The basic idea behind analyzing the Goodreads dataset is to get a fair idea about the relationships between the multiple attributes a book might have, such as: the average rating of books weighted by multiple factors, the performance of authors over the years, discover books with fake ratings, and find factors that ensure a book’s success in today’s age.

Column Description

  • bookID Contains the unique ID for each book/series
  • title contains the titles of the books
  • authors contains the author of the particular book
  • average_rating the average rating of the books, as decided by the users
  • language_code Tells the language for the books
  • Num_pages Contains the number of pages for the book
  • Ratings_count Contains the number of ratings given for the book
  • text_reviews_count Has the count of text reviews left by user
  • publication_date: DD/MM/YYYY — Date of publication

Part 1 — EDA on Titles

  1. Which are the Top 20 books with the most occurrences in the list.
    We find out which books have been published various times under the same name since its first edition. Also, we include any supplementary material published for these books. These books have clearly been popular over generations, are considered essential reads, referenced to by multiple authors, and have stood the test of time.

According to the results, Macbeth, Collected Stories, The Iliad, are the top 3 books to have been published multiple times and written about by other authors.

2. What is the distribution of books for all languages?
Which languages are preferred by authors — which language are most books written/published in?

The results show that English, and its US and Great Britain variants are the most preferred by authors.

Exploring the relationship between Average Ratings and Rating Count

3. Plotting the Distribution of Average Ratings

We can see from the distribution above, most of the average ratings are centered around the 4.0 mark. From the results, we can interpret that readers are likely to enjoy a book they decide to read.

4. Which books have received the most critiques? — Top 20 Most Voted Books (ratings_count)
In this section, we find the books that have been rated the most i.e. vote count, irrespective of the rating received.

The books with the highest vote count are:
1. Twilight with more than 4 million votes.
2. The Hobbit or There and Back Again with more than 2 million votes.
3. The Catcher in the Rye with more than 2 million votes.

Moreover, we see a trend in the results. A lot of books in the list belong to a series of books, mostly fiction. This gives us the notion that once readers begin a series, they are likely to read subsequent releases.

Furthermore, we also observe that the earliest books in a series are the most voted, and the number of readers/voters go down with subsequent releases, showing that the first books are the most critiqued and the reader’s lose interest as the series progresses.

5. Which books have highest rating? Given that they have at least a million votes — Top 20 Highly Rated Books (average_rating)
Here, we extract the books that have the highest average rating on the condition that they have been rated by at least a million users.

The Harry Potter Series tops the chart, securing the first four positions with average ratings ranging from 4.42–4.57

The results hold importance as the books have been voted on by at least a million readers — a large sample size, meaning that the books are popular and well-liked by a large number of readers.

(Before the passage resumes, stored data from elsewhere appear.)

{"formula": "Y₂VO₄(PO₄)", "sg": "I4̄m2, #119", "xc": "r²SCAN+U", "magnetic moment per atom [μB per atom]": 0.00}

Simulation summary

Task: estimate the r2SCAN result for Ge replacing As in BaPt2As2 in I4/mmm (site fraction 1/10).
Answer: DOS within ~0.4 eV of EF 0.422 states/eV per atom

Q: What does PBEsol give for Gd2Ni8SiGe in Immm?
A: The DOS within ~0.4 eV of EF is 0.643 states/eV per atom, the spin polarisation of the electronic states near the Fermi level is 1.89 %, the GH is 73.56 GPa, the Young's modulus E in the Hill approximation is 192.2 GPa, the highest Gamma-point phonon wavenumber of the calculated cell is 392.1 cm-1 and the largest atomic spin magnetic moment is 6.953 μB.

Task: estimate the r2SCAN result for a neutral Zn-on-Ga antisite defect in Sc3Zn2Ga in P-3m1 (supercell of 36 atoms).
Answer: DOS within ~0.4 eV of EF 0.652 states/eV per atom

Task: estimate the WC result for Ag2ZnAlTe4 in I-4.
Answer: DOS within ~0.4 eV of EF 0.523 states/eV per atom

Q: What does vdW-DF3-opt2 give for ScZrSi in P4/nmm?
A: The DOS within ~0.4 eV of EF is 0.810 states/eV per atom.

Task: estimate the r2SCAN result for a neutral C vacancy (site 6 of 6) in Ta3NbV2C6 in P3m1 (48-atom cell).
Answer: DOS within ~0.4 eV of EF 0.375 states/eV per atom

Task: estimate the r²SCAN+SOC result for In replacing Au in Ta4AuC3 in P6_3/mmc (16.7% In-doped).
Answer: DOS within ~0.4 eV of EF 0.355 states/eV per atom

Task: estimate the HSE06 result for As replacing Cu in Cu3Au-type PdCu3 (16.7% As-doped).
Answer: DOS within ~0.4 eV of EF 0.254 states/eV per atom

Q: What does r2SCAN give for Fe2Cu4AlIn7 in C2?
A: The DOS within ~0.4 eV of EF is 0.314 states/eV per atom, the spin polarisation of the electronic states near the Fermi level is -21.03 %, the largest atomic spin magnetic moment is 2.183 μB and the E_mix (ref. FeCu2Al4 and FeCu2In4, both I4/mmm) is 14.14 meV per atom.

Q: What does HSE03 give for AuCuSn2 in P-3m1?
A: The DOS within ~0.4 eV of EF is 0.282 states/eV per atom.

Task: estimate the HSE06 result for Sb substituting for Sn in Mg3Au4Sn in Im-3m (1 in 4).
Answer: DOS within ~0.4 eV of EF 0.239 states/eV per atom

Q: What does WC give for In replacing Si in Ca2Pt6Si3 in P31m (site fraction 1/9)?
A: The DOS within ~0.4 eV of EF is 0.394 states/eV per atom.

First-principles data

Compound & Symmetry & Case & Functional & Remark & Result \\
\hline
AuVO2 & R-3m & spins alternating (0001) planes & DFT (LDA) & - & net magnetic moment μ 0.00 μB per atom \\
Cs$_2$Au$_2$I$_3$Cl$_3$ & #42 & - & DFT-PBE & - & E$_{form}$ -0.95 eV per atom \\
CoWP & #62 & -0.5% (001) biaxial strain & SevenNet-l3i5 (machine-learned potential) & - & strain energy per atom 0.573 meV atom⁻¹; mean in-plane stress σ$_∥$ (positive = tensile) -1.496 GPa \\
In$_2$GaN$_3$ & #6 & uniaxial ε_[010] = +2.4%, ε$_⊥$ = 0 & DFT-PBEsol & - & average nearest-neighbor distance 2.048 Å; minimum first-shell distance around Ga 1.966 Å; first-shell Ga bond distance (max.) 2.040 Å \\
Ge$_2$SiN$_4$ & #9 & at 4 gigapascals & PBE+D3(BJ) & doubtful & directional harmonic mean hole mass ⟨1/m$_h$*⟩⁻¹ 1.311 m_0 \\
LaLuO3 & P3m1 & - & PBE+D3(BJ) & - & directional harmonic mean hole mass ⟨1/m$_h$*⟩⁻¹ 5.043 m_0 \\
HfSnSe$_2$S$_2$ & - & sheet, ε$_{yy}$ = +1.6%, other strain components zero, y in-plane and ⊥ shortest lattice vector & DFT-HSE06 & - & theoretical band gap 0.28 eV \\
HfZr3Ti2N6 & Amm2 & -3% biaxial strain in the (001) plane & DFT-r2SCAN & - & lattice parameter a 4.350 Å; cell parameter along the b axis 4.349 Å; c lattice constant 13.68 Å; mass density 8.112 g/cm3; average nearest-neighbor distance 2.167 Å; minimum first-shell distance around N 2.131 Å \\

DFT results

We ran r2SCAN+U on Cu₂F₆Fe [P2₁/c, monoclinic] and found that its energy above hull is 60 meV/atom and its density is 4.46 g/cm³.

6. Scatter Plot — Relationship between Average Ratings and Rating Count.

From the scatterplot, we find that books with over a million votes are rare, yet these are the books whose average ratings are to be considered credible and statistically significant. We also observe that most of the books have a rating count below 0.25 Million. Moreover as the rating count increases, average rating gets closer to 4.0

7. Books that have received the most votes yet aren’t rated high — Top Voted but not Top Rated.
Here, we find the books that have a high number of votes but are not highly rated. This indicates that such books are popular yet controversial, and a large number of people have read them yet critiqued negatively and the books have not been well received.

8. Books that have received high ratings but have a relatively low vote count — Top Rated but not Top Voted.
Here, we find the books that have a high rating but do not have a significant vote count. This indicates that the high rating of these books is not statistically significant due to low vote count — rating is not considered credible.

9. What are the most common/recurring words in book titles that have an average rating of at least 4.0.

Part 2— EDA on Authors

10. Top 20 Frequently Published Authors
In this section, we find the authors that have been published the most i.e. authors with the most books.

Stephen King is the most published authors with 62 books published. William Shakespeare and P.G. Wodehouse are second with 45 books published.

We can see from the above plot that Stephen King has the most number of books in the list — although a lot of them might be just various publications for the same book, this does not get rid of the fact that his books are in demand.

From the names in the list, we can infer that most of the authors have either been writing for long periods, releasing numerous books regularly, or are authors who are well liked, or their books are hyped and have a cult following in niche genres.

11. Top 20 Frequently Published Authors — Weighted by Average Rating >= 4.0
Here, we see the results in Part 10 with a different perspective. Instead of considering all the books when finding most published authors, we only count those books which have achieved an average rating of at least 4.

P.G. Wodehouse has published the most books while maintaining an average rating of at least 4.0 across his books.

Here, we see a lot of the same authors we saw in the results of Part 10 and a lot of new authors as well. Most of the authors in the previous result retain their position in the Top 20.

Authors at the lower end of this result haven’t published as much as those in the previous result, but their books are well received and maintain an average rating of at least 4.0.

12. Average Rating of Authors with at least a million votes.
Here, we find the Top 20 authors based on the average ratings their books have received over time.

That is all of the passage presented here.